Alabama Power Co. v. Hamilton
Citation | 77 So. 356,201 Ala. 62 |
Decision Date | 15 November 1917 |
Docket Number | 7 Div. 815 |
Parties | ALABAMA POWER CO. et al. v. HAMILTON et al. |
Court | Supreme Court of Alabama |
Rehearing Denied Dec. 24, 1917
Appeal from Circuit Court, Talladega County; Hugh D. Merrill, Judge.
Action by G.F. Hamilton and others against the Alabama Power Company and others. Judgment for plaintiffs, and defendants appeal. Affirmed.
See also, 195 Ala. 438, 70 So. 737.
General rule that all parties plaintiff must recover, or none can has no application to suits on injunction bonds by obligees for the benefit of other obligees who have not had settlement.
That some of nominal plaintiffs had recovered damages of defendant under injunction bond given pursuant to Code 1907, § 4517 would be no bar to action in name of all plaintiffs for use of others, who had employed separate counsel in securing dissolution of injunction.

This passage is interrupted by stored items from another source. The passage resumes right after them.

108
Lattice="13.2151 0 0 -5.5688 11.9845 0 0 0 25" pbc="T T F"
Si 12.645 1.027 6
Si 5.431 1.414 6
Si 7.949 4.023 6
Si 0.735 4.41 6
Si 3.253 7.019 6
Si 9.255 7.406 6
Si -1.443 10.016 6
Si 4.559 10.403 6
Rh 10.353 0.718 6.726
Rh 1.421 2.201 6.726
Rh 5.657 3.714 6.726
Rh 9.94 5.197 6.726
Rh 0.961 6.71 6.726
Rh 5.244 8.194 6.726
Rh -3.735 9.707 6.726
Rh 0.548 11.19 6.726
Rh 3.475 0.243 6.992
Rh 7.711 1.756 6.992
Rh -1.221 3.239 6.992
Rh 3.015 4.752 6.992
Rh 7.298 6.235 6.992
Rh -1.681 7.748 6.992
Rh 2.602 9.231 6.992
Rh 6.838 10.744 6.992
Si 3.701 2.543 7.718
Si 9.702 2.93 7.718
Si -0.995 5.539 7.718
Si 5.006 5.926 7.718
Si 7.524 8.535 7.718
Si 0.31 8.922 7.718
Si 2.828 11.531 7.718
Si -4.386 11.918 7.718
Si 0.161 2.173 8.795
Si 6.162 2.559 8.795
Si 8.68 5.169 8.795
Si 1.466 5.556 8.795
Si 3.984 8.165 8.795
Si -3.23 8.552 8.795
Si -0.712 11.161 8.795
Si 5.289 11.548 8.795
Rh 6.848 0.35 9.521
Rh 11.084 1.863 9.521
Rh 2.152 3.346 9.521
Rh 6.388 4.859 9.521
Rh -2.544 6.343 9.521
Rh 1.692 7.856 9.521
Rh 5.975 9.339 9.521
Rh -3.004 10.852 9.521
Rh 4.229 1.393 9.74
Rh 8.434 2.923 9.71
Rh -0.47 4.389 9.722
Rh 3.743 5.918 9.728
Rh -0.953 8.909 9.721
Rh 3.356 10.374 9.72
Rh 7.563 11.929 9.697
Rh 8.078 7.419 9.797
Si 8.245 9.739 10.444
Si 9.115 0.713 10.458
Si 1.93 1.074 10.489
Si 4.422 3.702 10.477
Si 10.448 4.063 10.467
Si -0.267 6.694 10.481
Si 5.761 7.078 10.485
Si 1.063 10.081 10.488
Si -2.416 9.77 11.633
Si 5.644 0.412 11.722
Si 11.645 0.793 11.708
Si 0.906 3.437 11.67
Si 6.999 3.762 11.664
Si 9.417 6.376 11.683
Si 2.29 6.772 11.67
Si 4.759 9.387 11.706
Rh 6.824 10.549 12.143
Rh 7.718 1.552 12.189
Rh -1.388 3.139 12.206
Rh -1.71 7.53 12.231
Rh 2.414 9.149 12.237
Rh 3.292 0.127 12.261
Rh 3 4.548 12.252
Rh 7.096 6.126 12.254
Rh 8.808 8.536 12.413
Rh 4.116 11.575 12.401
Rh 0.691 1.134 12.495
Rh 5.005 2.608 12.477
Rh 9.222 4.097 12.468
Rh 0.309 5.624 12.503
Rh 4.511 7.124 12.451
Rh -0.188 10.127 12.462
Si 2.697 2.3 13.035

Relaxed structures: SrTaP2Cl

In SrTaP2Cl, every Cl atom was replaced by Br or I. Each began in the structure of SrTaP2Cl, and the atoms and the lattice relaxed within its symmetry.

Knox, Acker, Dixon & Stewart, of Talladega, O.R. Hood, of Gadsden, and Thomas W. Martin, of Birmingham, for appellants.
Riddle & Burt, of Talladega, for appellees.
This suit was commenced in the circuit court of Talladega county, in the names of 706 plaintiffs, for the use of 289 of the named plaintiffs, to recover damages the natural and proximate result of the suing out of the injunction.
As originally filed on December 16, 1915, the complaint was in the names of "G.F. Hamilton and others," the names of the plaintiffs other than Hamilton not being stated, and was against the Alabama Power Company and the United States Fidelity & Guaranty Company as defendants. When the cause came for trial, the complaint was amended at plaintiffs' instance, by stating the names of all the plaintiffs, they being all of the defendants in the injunction suit. A recital of the names of these plaintiffs embraces ten pages of the record; many of them being minors suing by next friend. As last amended, the complaint contained one count and a copy of the injunction bond incorporated therewith as an exhibit.
Defendants' demurrers being overruled, pleas from 1 to 11, inclusive, were filed. Demurrer was sustained to all of said pleas except pleas 1 and 2 of the general issue and pleas 10 and 11 of satisfaction and discharge of plaintiffs' claim by payment. There was judgment for plaintiffs.
The bond on which the suit was brought being in statutory form, it will be necessary that we consider the construction of the statute providing for a bond payable to the party against whom an application for injunction is granted. Section 4517 of the Code of 1907. This section of the Code was framed pursuant to the amendment made by the act of February 27, 1889 (Gen.Acts 1888-89, p. 116), to section 3524 of the Code of 1886, and gave the right of action "to any person who may sustain damage by the suing out of such injunction if the same is dissolved."
The evidence showed that the injunction had been dissolved by decree of the Supreme Court rendered upon the appeal from the decree granting the injunction (Hamilton et al. v. Alabama Power Co., 195 Ala. 438, 70 So. 737); that the 289 plaintiffs for whose use this suit was brought had employed attorneys to defend the injunction and to procure its dissolution, and had agreed to pay such attorneys a reasonable fee for their services in that behalf; that the several firms of attorneys of which D.H. Riddle was the senior member were those employed by the said 289 plaintiffs, the real parties plaintiff in interest in this suit; that each one of said real plaintiffs separately employed Riddle's firms in said suits, and that they were not interested in the said several suits of the other 400 and more plaintiffs, pending in the several courts of the state against the said Alabama Power Company; that, though the appeal from the order granting the injunction was taken to the Supreme Court in the names of G.F. Hamilton and others in the chancery suit, it is nevertheless a fact that much of the services performed in dissolving that injunction were rendered by the firms of attorneys of which D.H. Riddle was the senior member, representing the said 289 defendants in the injunction suit, the real plaintiffs here, on appeal to this court; that the suit at bar was filed on behalf of these 289 plaintiffs in the circuit court of Talladega county on the day the application for a rehearing in the Supreme Court was overruled and the injunction dissolved; and that Talladega county was where the suit was filed in chancery and the injunction secured.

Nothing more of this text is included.